SOURCE TEXT ::
====
Probably a dumb question, but I'd rather ask and save myself the trouble. Will it work to use any kerosene for forge welding? or does it have to be something specific?
I just got some Klean-Strip 1-K kerosene, it's supposed to have fewer impurities but IDK if that's good or bad.
Thanks!
 
Pretty much any clean hydrocarbon will work. Kleen-strip, Kerosene, Brake cleaner all work. You don't want anything with a low vapor pressure (making it easily ignited) like gasoline or such.
 
I used some really old diesel for a san mai test coupon that welded up nicely. Only a datapoint of one, but it was a successful one.
 
I made some damascus a few days ago using the kerosene and it worked great! nice clean solid welds.
I'll probably put up some photos in the "What's going on in your shop" thread when I'm done with the blade.
 
Forge welding using kerosene produces a carbon shell around the billet which is somewhat fragile. Pay close attention when pulling the billet from the forge; so as not to fracture the carbon shell.
====
CHECK YOUR UNDERSTANDING ::
1. According to the text on kerosene in forge welding, what does forge welding with kerosene produce around the billet?
2. Decide whether each of these statements agrees with the text on kerosene in forge welding, answering yes or no and quoting the words that settle it: (a) Brake cleaner is among the products said to work. (b) The san mai test coupon was made with new diesel. (c) The damascus made with kerosene had clean, solid welds.

DATA UNDER STUDY ::
====
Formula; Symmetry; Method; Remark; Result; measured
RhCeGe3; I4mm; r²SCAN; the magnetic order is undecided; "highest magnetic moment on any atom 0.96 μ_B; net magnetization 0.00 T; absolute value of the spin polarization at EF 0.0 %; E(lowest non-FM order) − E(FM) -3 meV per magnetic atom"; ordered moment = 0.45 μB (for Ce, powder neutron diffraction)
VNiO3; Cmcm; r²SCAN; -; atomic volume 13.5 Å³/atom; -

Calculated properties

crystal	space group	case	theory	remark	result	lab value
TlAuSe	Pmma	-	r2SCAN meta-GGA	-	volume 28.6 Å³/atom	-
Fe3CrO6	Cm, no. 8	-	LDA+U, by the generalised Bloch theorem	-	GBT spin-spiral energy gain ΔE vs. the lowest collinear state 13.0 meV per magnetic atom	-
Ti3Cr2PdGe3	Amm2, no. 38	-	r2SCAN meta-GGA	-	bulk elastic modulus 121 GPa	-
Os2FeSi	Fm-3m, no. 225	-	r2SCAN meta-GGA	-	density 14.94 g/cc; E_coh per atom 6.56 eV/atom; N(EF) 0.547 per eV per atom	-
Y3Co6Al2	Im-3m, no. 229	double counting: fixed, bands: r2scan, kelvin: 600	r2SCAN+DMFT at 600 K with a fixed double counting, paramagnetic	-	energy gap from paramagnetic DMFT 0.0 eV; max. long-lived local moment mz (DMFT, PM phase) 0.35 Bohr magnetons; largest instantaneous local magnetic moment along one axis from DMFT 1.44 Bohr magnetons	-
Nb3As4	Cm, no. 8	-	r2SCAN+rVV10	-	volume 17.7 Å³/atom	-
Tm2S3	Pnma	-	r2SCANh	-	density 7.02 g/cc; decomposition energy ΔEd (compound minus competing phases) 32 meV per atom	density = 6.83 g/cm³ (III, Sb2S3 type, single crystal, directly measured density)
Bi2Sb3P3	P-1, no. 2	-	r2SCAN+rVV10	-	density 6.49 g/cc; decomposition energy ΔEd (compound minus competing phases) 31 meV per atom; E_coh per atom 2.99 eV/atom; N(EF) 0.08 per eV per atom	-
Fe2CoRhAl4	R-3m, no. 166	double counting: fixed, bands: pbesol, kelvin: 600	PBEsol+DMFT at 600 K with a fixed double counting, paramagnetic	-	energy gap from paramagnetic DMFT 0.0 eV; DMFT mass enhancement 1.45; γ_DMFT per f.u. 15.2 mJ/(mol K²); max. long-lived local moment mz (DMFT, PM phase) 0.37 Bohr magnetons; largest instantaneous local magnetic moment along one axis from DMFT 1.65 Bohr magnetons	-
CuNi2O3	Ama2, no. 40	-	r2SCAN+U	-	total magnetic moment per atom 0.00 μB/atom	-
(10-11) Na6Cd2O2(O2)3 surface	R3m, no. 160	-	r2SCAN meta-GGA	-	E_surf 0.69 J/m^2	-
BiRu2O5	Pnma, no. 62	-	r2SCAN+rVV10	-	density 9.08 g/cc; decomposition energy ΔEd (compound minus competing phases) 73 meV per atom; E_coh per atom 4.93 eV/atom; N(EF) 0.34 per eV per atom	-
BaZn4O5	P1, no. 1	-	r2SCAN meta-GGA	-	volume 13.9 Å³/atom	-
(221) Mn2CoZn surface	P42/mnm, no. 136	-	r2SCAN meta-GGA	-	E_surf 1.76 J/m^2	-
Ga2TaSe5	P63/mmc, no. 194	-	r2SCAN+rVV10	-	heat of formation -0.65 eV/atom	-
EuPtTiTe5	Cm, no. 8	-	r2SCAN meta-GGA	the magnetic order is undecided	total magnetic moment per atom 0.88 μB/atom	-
====
TASK ANSWERS ::
1. A carbon shell, which is somewhat fragile.

2. (a) Yes: "Kleen-strip, Kerosene, Brake cleaner all work". (b) No: "some really old diesel". (c) Yes: "nice clean solid welds".